• [How to complete this task]: Lines to restate from the data below: from the one containing "DFT results" to the one containing "Y2O3 (yttrium(III) oxide)", both included. Give them again exactly, and only them.

[Data entries]
+---+
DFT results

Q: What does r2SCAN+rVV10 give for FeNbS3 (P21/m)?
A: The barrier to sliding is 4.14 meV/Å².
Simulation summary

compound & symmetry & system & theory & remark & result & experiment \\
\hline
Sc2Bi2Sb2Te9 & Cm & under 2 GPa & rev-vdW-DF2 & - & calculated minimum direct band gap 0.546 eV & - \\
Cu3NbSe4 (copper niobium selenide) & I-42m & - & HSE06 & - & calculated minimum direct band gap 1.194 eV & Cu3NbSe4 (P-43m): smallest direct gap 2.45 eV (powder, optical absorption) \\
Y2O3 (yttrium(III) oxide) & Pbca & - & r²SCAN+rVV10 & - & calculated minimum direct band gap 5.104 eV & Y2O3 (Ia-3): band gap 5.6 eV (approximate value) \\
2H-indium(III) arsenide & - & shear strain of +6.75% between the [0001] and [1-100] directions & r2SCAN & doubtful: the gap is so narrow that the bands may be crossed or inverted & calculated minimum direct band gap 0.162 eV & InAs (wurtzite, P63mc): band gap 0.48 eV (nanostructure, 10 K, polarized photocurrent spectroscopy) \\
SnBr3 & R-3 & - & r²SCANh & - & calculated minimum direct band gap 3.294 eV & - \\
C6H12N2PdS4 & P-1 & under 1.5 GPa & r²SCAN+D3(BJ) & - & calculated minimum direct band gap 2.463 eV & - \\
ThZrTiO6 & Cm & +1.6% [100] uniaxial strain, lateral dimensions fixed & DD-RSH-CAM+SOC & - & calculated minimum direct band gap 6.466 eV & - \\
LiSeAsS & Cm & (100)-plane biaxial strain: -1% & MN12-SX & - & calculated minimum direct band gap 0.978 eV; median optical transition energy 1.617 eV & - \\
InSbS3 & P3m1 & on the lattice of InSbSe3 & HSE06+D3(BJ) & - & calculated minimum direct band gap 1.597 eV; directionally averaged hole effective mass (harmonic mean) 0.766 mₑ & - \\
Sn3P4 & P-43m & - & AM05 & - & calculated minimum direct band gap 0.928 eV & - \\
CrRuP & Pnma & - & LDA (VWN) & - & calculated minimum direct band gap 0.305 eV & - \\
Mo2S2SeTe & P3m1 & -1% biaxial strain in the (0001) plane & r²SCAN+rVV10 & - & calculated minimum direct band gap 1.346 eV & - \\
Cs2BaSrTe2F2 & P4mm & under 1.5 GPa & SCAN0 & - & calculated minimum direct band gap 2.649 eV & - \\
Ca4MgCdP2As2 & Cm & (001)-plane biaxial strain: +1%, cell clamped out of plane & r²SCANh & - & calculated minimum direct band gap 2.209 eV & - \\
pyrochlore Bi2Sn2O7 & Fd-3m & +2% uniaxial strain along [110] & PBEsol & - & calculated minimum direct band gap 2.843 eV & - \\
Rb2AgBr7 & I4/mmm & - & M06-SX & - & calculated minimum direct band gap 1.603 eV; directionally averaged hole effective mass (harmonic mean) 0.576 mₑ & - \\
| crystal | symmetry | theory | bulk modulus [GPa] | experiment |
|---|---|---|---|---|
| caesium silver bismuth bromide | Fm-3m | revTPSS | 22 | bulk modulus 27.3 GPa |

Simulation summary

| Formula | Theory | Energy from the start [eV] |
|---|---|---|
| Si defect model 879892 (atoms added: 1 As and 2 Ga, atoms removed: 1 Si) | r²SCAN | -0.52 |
+---+
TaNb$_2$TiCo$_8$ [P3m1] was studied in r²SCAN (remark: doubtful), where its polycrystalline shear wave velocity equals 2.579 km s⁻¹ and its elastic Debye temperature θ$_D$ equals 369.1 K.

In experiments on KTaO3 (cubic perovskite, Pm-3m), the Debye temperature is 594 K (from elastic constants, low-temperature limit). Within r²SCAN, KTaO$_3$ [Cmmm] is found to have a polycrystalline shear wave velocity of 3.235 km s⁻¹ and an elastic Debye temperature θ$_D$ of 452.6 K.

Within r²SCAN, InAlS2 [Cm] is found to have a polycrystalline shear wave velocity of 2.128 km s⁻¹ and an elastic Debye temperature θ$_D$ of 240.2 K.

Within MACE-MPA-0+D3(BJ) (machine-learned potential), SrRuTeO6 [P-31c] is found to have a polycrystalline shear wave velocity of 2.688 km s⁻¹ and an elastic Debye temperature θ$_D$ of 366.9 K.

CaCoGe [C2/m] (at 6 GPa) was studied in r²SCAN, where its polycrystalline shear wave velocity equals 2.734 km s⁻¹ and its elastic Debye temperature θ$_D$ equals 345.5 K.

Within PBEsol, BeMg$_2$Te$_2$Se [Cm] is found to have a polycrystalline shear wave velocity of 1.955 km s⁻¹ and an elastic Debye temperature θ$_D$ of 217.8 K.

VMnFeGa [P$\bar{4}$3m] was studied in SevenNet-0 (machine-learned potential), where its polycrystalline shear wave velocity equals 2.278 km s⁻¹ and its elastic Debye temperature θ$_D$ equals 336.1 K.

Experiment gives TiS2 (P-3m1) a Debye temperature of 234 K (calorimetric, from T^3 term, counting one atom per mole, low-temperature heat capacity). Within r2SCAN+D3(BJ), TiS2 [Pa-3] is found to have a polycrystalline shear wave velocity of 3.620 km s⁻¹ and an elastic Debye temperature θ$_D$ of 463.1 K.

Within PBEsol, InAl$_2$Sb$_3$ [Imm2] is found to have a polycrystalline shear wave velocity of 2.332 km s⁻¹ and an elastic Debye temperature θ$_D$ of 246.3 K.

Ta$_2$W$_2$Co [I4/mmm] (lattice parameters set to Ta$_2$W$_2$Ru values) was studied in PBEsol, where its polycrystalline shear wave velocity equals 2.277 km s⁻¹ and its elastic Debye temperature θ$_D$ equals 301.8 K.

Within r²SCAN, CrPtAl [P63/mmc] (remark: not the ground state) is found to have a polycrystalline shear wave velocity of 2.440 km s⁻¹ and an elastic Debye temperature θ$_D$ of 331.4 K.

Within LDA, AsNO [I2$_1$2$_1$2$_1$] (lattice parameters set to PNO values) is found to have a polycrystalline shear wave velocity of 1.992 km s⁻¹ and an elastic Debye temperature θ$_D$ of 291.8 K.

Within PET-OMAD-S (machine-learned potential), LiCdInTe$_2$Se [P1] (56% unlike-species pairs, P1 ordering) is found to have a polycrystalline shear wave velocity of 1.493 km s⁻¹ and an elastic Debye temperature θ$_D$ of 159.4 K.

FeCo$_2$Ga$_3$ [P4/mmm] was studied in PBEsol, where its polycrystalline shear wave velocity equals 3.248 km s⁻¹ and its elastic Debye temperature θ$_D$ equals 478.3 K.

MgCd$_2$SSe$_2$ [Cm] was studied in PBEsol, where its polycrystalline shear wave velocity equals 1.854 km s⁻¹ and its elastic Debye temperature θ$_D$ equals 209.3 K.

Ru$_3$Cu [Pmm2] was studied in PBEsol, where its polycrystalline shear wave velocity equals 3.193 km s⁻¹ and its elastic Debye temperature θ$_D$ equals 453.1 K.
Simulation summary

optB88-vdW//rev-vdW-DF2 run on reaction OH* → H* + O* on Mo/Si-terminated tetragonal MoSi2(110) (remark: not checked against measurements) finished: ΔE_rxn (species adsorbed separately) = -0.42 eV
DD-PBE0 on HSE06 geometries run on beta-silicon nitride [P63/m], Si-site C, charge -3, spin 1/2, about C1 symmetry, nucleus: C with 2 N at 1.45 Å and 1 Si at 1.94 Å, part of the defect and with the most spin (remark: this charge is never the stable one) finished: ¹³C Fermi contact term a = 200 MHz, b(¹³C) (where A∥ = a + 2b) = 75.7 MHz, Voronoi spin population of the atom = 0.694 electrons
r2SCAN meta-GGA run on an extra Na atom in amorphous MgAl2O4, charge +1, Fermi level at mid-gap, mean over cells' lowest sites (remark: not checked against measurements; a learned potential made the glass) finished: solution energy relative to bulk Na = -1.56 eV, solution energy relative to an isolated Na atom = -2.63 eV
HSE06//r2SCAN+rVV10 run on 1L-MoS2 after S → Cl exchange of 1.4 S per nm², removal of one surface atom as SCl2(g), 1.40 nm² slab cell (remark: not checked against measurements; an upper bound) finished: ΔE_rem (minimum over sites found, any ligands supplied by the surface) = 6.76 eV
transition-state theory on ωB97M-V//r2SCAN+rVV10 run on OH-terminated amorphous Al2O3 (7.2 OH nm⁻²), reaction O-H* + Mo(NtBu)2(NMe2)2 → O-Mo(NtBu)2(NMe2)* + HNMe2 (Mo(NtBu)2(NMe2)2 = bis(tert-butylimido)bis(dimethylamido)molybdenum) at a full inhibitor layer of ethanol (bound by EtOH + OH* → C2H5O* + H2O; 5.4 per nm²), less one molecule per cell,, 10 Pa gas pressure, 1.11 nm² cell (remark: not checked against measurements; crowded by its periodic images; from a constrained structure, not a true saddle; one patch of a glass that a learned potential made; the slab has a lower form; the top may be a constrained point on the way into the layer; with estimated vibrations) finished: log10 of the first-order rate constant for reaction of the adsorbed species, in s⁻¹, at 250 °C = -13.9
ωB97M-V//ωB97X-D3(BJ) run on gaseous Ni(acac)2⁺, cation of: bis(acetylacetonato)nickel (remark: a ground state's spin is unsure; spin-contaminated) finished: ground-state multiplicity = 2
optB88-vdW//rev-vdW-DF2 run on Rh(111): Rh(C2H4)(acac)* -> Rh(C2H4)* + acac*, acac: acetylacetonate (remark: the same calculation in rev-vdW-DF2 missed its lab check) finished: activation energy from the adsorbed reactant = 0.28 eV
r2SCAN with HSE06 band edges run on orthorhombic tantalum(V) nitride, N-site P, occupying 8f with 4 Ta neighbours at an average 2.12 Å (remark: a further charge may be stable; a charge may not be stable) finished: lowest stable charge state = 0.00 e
+---+
• [Final answer]:
DFT results

Q: What does r2SCAN+rVV10 give for FeNbS3 (P21/m)?
A: The barrier to sliding is 4.14 meV/Å².
Simulation summary

compound & symmetry & system & theory & remark & result & experiment \\
\hline
Sc2Bi2Sb2Te9 & Cm & under 2 GPa & rev-vdW-DF2 & - & calculated minimum direct band gap 0.546 eV & - \\
Cu3NbSe4 (copper niobium selenide) & I-42m & - & HSE06 & - & calculated minimum direct band gap 1.194 eV & Cu3NbSe4 (P-43m): smallest direct gap 2.45 eV (powder, optical absorption) \\
Y2O3 (yttrium(III) oxide) & Pbca & - & r²SCAN+rVV10 & - & calculated minimum direct band gap 5.104 eV & Y2O3 (Ia-3): band gap 5.6 eV (approximate value) \\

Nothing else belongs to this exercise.